The feature engineering text has a list under "When to use this skill". Write out every item in that list.

## Text excerpt
┄┄┄┄┄┄┄┄┄┄

---
name: data-science-feature-engineering
description: "Feature engineering for machine learning: encoding, scaling, transformations, datetime features, text features, and feature selection. Use when preparing data for modeling or improving model performance through better representations."
dependsOn: ["@data-science-eda", "@data-engineering-core"]
---

# Feature Engineering

Use this skill for creating, transforming, and selecting features that improve model performance.

## When to use this skill

- After EDA — convert insights into features
- Model underperforming — need better representations
- Handling different data types (numerical, categorical, text, datetime)
- Reducing dimensionality or selecting most predictive features

## Feature engineering workflow

1. **Numerical features**
   - Scaling (StandardScaler, MinMaxScaler, RobustScaler)
   - Transformations (log, sqrt, Box-Cox for skewness)
   - Binning (equal-width, quantile, custom)
   - Interaction features

2. **Categorical features**
   - One-hot encoding (low cardinality)
   - Target/Mean encoding (high cardinality)
   - Ordinal encoding (ordered categories)
   - Frequency/rare category handling

3. **Datetime features**
   - Extract components (year, month, day, hour, dayofweek)
   - Cyclical encoding (sin/cos for time cycles)
   - Time since/duration features

4. **Text features**
   - TF-IDF, CountVectorizer
   - Embeddings (sentence-transformers)
   - Basic text stats (length, word count)

5. **Feature selection**
   - Filter methods (correlation, mutual information)
   - Wrapper methods (recursive feature elimination)
   - Embedded methods (L1 regularization, tree importance)

┄┄┄┄┄┄┄┄┄┄

## Provided records
Compound, Space group, Method, Electronic part of the relative permittivity at the r²SCAN level
ScIn4Ge4B3S12, P1, ML-r2SCAN, 8.4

| Formula | Space group | Case | Theory | Remark | Result |
|---|---|---|---|---|---|
| L12 HfIr3(110)/cubic CsCl(110) stack | - | - | ML-r²SCAN+rVV10 | this method failed a lab check | work of separation 0.93 J/m² |
| HfAgGa | P-6m2, No. 187 | (11-22) slab | ML-r2SCAN | - | work function 4.11 eV |
| HfNb2C3 | P6/mmm, No. 191 | - | ML-r2SCAN | - | energy of formation -0.74 eV/atom |
| cadmium gallium telluride (CdGa2Te4) | I-4, No. 82 | V_Cd defect, at the allowed chemical potentials that minimize its formation energy | ML-r²SCAN+rVV10 with HSE06 band edges | further charges may be stable | formation energy with Fermi level in mid gap 0.53 eV |
| non-crystalline Zr–Y–Hf–Al–O (15.1 at.% Zr, 11.9 at.% Y, 5 at.% Hf, 4 at.% Al and 64 at.% O) | - | - | ML-r2SCAN | a learned potential made the glass | static dielectric constant 20.3 |
| Mg6GeO8 | Fm-3m, No. 225 | V_O⁰ defect, under oxygen-rich conditions | ML-r2SCAN | - | defect formation energy 6.02 eV |
| Re in Cu at 450 K | - | - | ML-r2SCAN | - | free energy of segregation to grain boundaries -0.27 eV |
| ScRh3Sn2 | P-3m1, No. 164 | - | ML-r2SCAN | - | shear modulus 36.7 GPa |
| HgSe | P3221 | Br on Se's site | ML-r²SCAN+rVV10 with HSE06 band edges | further charges may be stable | transition level above valence band (+1/0) 1.40 eV |
| gold (Au) | - | Mn as a dilute alloying solute | ML-r2SCAN | - | heat of solution from its element -0.88 eV |
| AlGaAs (Al fraction 0.375)/GaAsSb (Sb fraction 0.4375) grown on GaAs(001) | - | - | ML-HSE06 + spin-orbit coupling | this method failed a lab check | electron barrier from the first layer into the second -0.14 eV |
| a-Al2O3/largely disordered BeIr interface | - | - | ML-r2SCAN | a learned potential made the glass | unrelaxed work of separation 2.69 J/m² |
Learned estimates of DFT results for known or invented materials (not calculations).

Q: What does ML-r2SCAN+U give for MgAl2CrCu4O8 (P21/c)?
A: The vibrational free energy (600 K) is -29 meV/atom.

Task: estimate the ML-r2SCAN+U result for ZnCoFeF6 (P4_2nm, no. 102).
Answer: vibrational free energy (600 K) -90 meV/atom

Q: What does ML-r2SCAN give for Pt3CuB (R-3m, no. 166)?
A: The vibrational free energy (600 K) is -160 meV/atom.

Task: estimate the ML-r2SCAN+U result for Ba2FeIrO6 (I4/mmm, no. 139).
Answer: vibrational free energy (600 K) -81 meV/atom

Q: What does ML-r2SCAN give for Co(IO3)3 (P6_3, no. 173)?
A: The vibrational free energy (600 K) is -63 meV/atom.

Task: estimate the ML-r2SCAN+rVV10 result for Na2InGaS4 (I-4, no. 82).
Answer: vibrational free energy (600 K) -144 meV/atom

Q: What does ML-r2SCAN+U give for Sr2GaCrO4 (P-3m1, no. 164)?
A: The vibrational free energy (600 K) is -79 meV/atom.

Task: estimate the ML-r2SCAN result for Mg3TiO5 (P-1, no. 2).
Answer: vibrational free energy (600 K) -15 meV/atom

Task: estimate the ML-r2SCAN result for NaRaH3 (Pnma, no. 62).
Answer: vibrational free energy (600 K) -30 meV/atom

Q: What does ML-r2SCAN+rVV10 give for Pu2As6Se8O13 (P-6m2, no. 187)?
A: The vibrational free energy (600 K) is -112 meV/atom.

Q: What does ML-r2SCAN+rVV10 give for Tm2AlNi2Sb3 (R-3, no. 148)?
A: The vibrational free energy (600 K) is -177 meV/atom.

Task: estimate the ML-r2SCAN+rVV10 result for arsenic pentaselenide (As2Se5) (I4/m, no. 87).
Answer: vibrational free energy (600 K) -206 meV/atom

Task: estimate the ML-r2SCAN result for SrSnF6 (R-3, no. 148).
Answer: vibrational free energy (600 K) -125 meV/atom

Q: What does ML-r2SCAN+U give for K2MnGeO4 (Pc, no. 7)?
A: The vibrational free energy (600 K) is -91 meV/atom.

Q: What does ML-r2SCAN give for Ti5CO4 (R-3m, no. 166)?
A: The vibrational free energy (600 K) is -32 meV/atom.

Task: estimate the ML-r2SCAN result for gadolinium zirconate pyrochlore.
Answer: vibrational free energy (600 K) -74 meV/atom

## Rh (001) in contact with MgO (110)
ML-r2SCAN+rVV10 with HSE06 band edges results
Schottky barrier to the conduction band: 3.37 eV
ML-r²SCAN with HSE06's shift gives amorphous Ge18B6S31Se45 (remark: a learned potential made the glass; this method failed a lab check) a predicted Tauc gap of 1.95 eV.
ML-DFT (r2SCAN) gives a (1 0 2)-oriented tetragonal Ga3Bi surface (P4mm, no. 99) a work function of 4.10 eV.
ML-DFT (r2SCAN) predicts that a (1 0 2)-oriented tetragonal Ti3In2Bi surface (P4/mmm, no. 123) has a work function of 4.11 eV.
ML-r²SCAN+rVV10 predicts that trigonal Mg3AsP (P3m1, no. 156) has a hole mass of 0.61 m_e.
ML-r²SCAN+rVV10 predicts that amorphous Hf0.92Ba0.08O0.94N0.65 (remark: a learned potential made the glass) has a density of 9.49 g/cm³.
ML-r²SCAN with HSE06 band edges predicts that the Sc5Si3–O-terminated diamond(001) interface (remark: this method failed a lab check) has an electron barrier of 3.24 eV.
ML-r²SCAN+rVV10 predicts that monoclinic K16Si7CSe8S16 (Cm, no. 8) has a mean electron effective mass of 1.89 m_e.
ML-DFT (r2SCAN) gives HgMnWO6 (P312) (temperature: 300) a mean lattice thermal conductivity with one isotope of each element at 300 K by the Boltzmann equation in r2SCAN of 3.9 W/(m K).
ML-r²SCAN with HSE06 band edges gives Sc3RuC4 on ZnS(001) (remark: this method failed a lab check) an electron barrier of 0.76 eV.
ML-r²SCAN+rVV10 gives triclinic Sc10Ga2Cu3Te2Pd4 (P1, no. 1) a shear modulus of 37.0 GPa.
ML-DFT (r2SCAN) gives triclinic PdCu15Ti12O48 (P1, no. 1) a predicted band gap of 0.24 eV.
ML-r²SCAN+rVV10 predicts that a (1 0 -1)-oriented monoclinic RbBaNbS4 surface (P2_1/m, no. 11) has a surface energy of 0.28 J/m2.
ML-DFT (r2SCAN) predicts that orthorhombic NaTaNb12O33 (Pmmm, no. 47) (remark: without LO-TO splitting) has a highest zone-center phonon frequency of 974 cm-1.
ML-r²SCAN+rVV10 gives a (0001)-oriented rhombohedral NaCd2Zn2P3 surface (R-3m, no. 166) a surface energy of 0.58 J/m2.
ML-DFT (r2SCAN) gives a neutral thallium-site vacancy in orthorhombic La3Mg2Au3Tl (Amm2, no. 38) (Tl-rich) a formation energy of 1.46 eV.
ML-DFT (r2SCAN) gives monoclinic Ce18Si5Ge6Te9S (C2/m, no. 12) a shear modulus of 33.5 GPa.
ML-HSE06+SOC predicts that the InxGa1−xAs (x = 0.4375)/In0.875Ga0.125As0.875Sb0.125 interface grown on InP(001) (remark: this method failed a lab check) has a hole barrier from the first layer into the second of -0.27 eV.
ML-r²SCAN+D3 predicts that amorphous S46Ge25Se16Ga13 (remark: a learned potential made the glass) has a predicted gap without tail states of 2.01 eV.
ML-DFT (r2SCAN) predicts that tetragonal Cs2InGaTe4 (I-4m2, no. 119) has a predicted band gap of 1.22 eV.
ML-DFT (LDA) predicts that ZrNi4B (P6/mmm) has a formation energy of -0.49 eV/atom.
ML-hybrid DFT (HSE06) predicts that Li2InTeSe2 (Pccm) has a predicted band gap of 1.01 eV.
ML-DFT (r2SCAN) gives a dilute Cu solute in W (Im-3m) a heat of solution from its element of 1.63 eV.
an ML model of the study of a defect (r²SCAN, against HSE06's band edges) predicts that interstitial Al in CuInSnSe4 (I-4) (remark: further charges may be stable) has a defect's formation energy in mid-gap, under the growth that favours it of 2.06 eV.
ML-r²SCAN+rVV10 predicts that Hg2GeS4 (I-42m) (temperature: 300) has a mean lattice thermal conductivity with one isotope of each element at 300 K by the Boltzmann equation in r2SCAN of 0.65 W/(m K).
ML-DFT (r2SCAN) gives Na2Gd2Y2Se3S4 (C2/c) an electronic permittivity by r2SCAN of 5.43.
ML-DFT (r2SCAN) predicts that the (11-23) surface of Y2NbO5 (R-3m) (from the bulk band edges) has an ionization energy of 3.48 eV.
ML-r²SCAN+rVV10 predicts that Cs2K4Sr3LaCu6P7 (C2) has a bulk modulus of 31.7 GPa.
ML-DFT (r2SCAN) predicts that trigonal Mn4OsC (P-3m1, no. 164) has a predicted band gap of 0.00 eV.
ML-DFT (r2SCAN) gives trigonal Pb3Ni3MoO6(PO4)2 (P321, no. 150) a mean electron effective mass of 4.4 m_e.
ML-r²SCAN+rVV10 predicts that amorphous Bi45Sb30Ga25 (remark: a learned potential made the glass) has a Young's modulus of 35.3 GPa.
ML-r²SCAN+rVV10 predicts that amorphous B0.64N0.06H0.3 (density 1.470 g/cm³) (remark: a learned potential made the glass) has a Young's modulus of 80 GPa.
ML-r²SCAN+rVV10 with HSE06 band edges predicts that GaSe monolayer in contact with Pd(111) (remark: this method failed a lab check) has an electron barrier of 1.23 eV.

┄┄┄┄┄┄┄┄┄┄

## Solution for this exercise
- After EDA — convert insights into features
- Model underperforming — need better representations
- Handling different data types (numerical, categorical, text, datetime)
- Reducing dimensionality or selecting most predictive features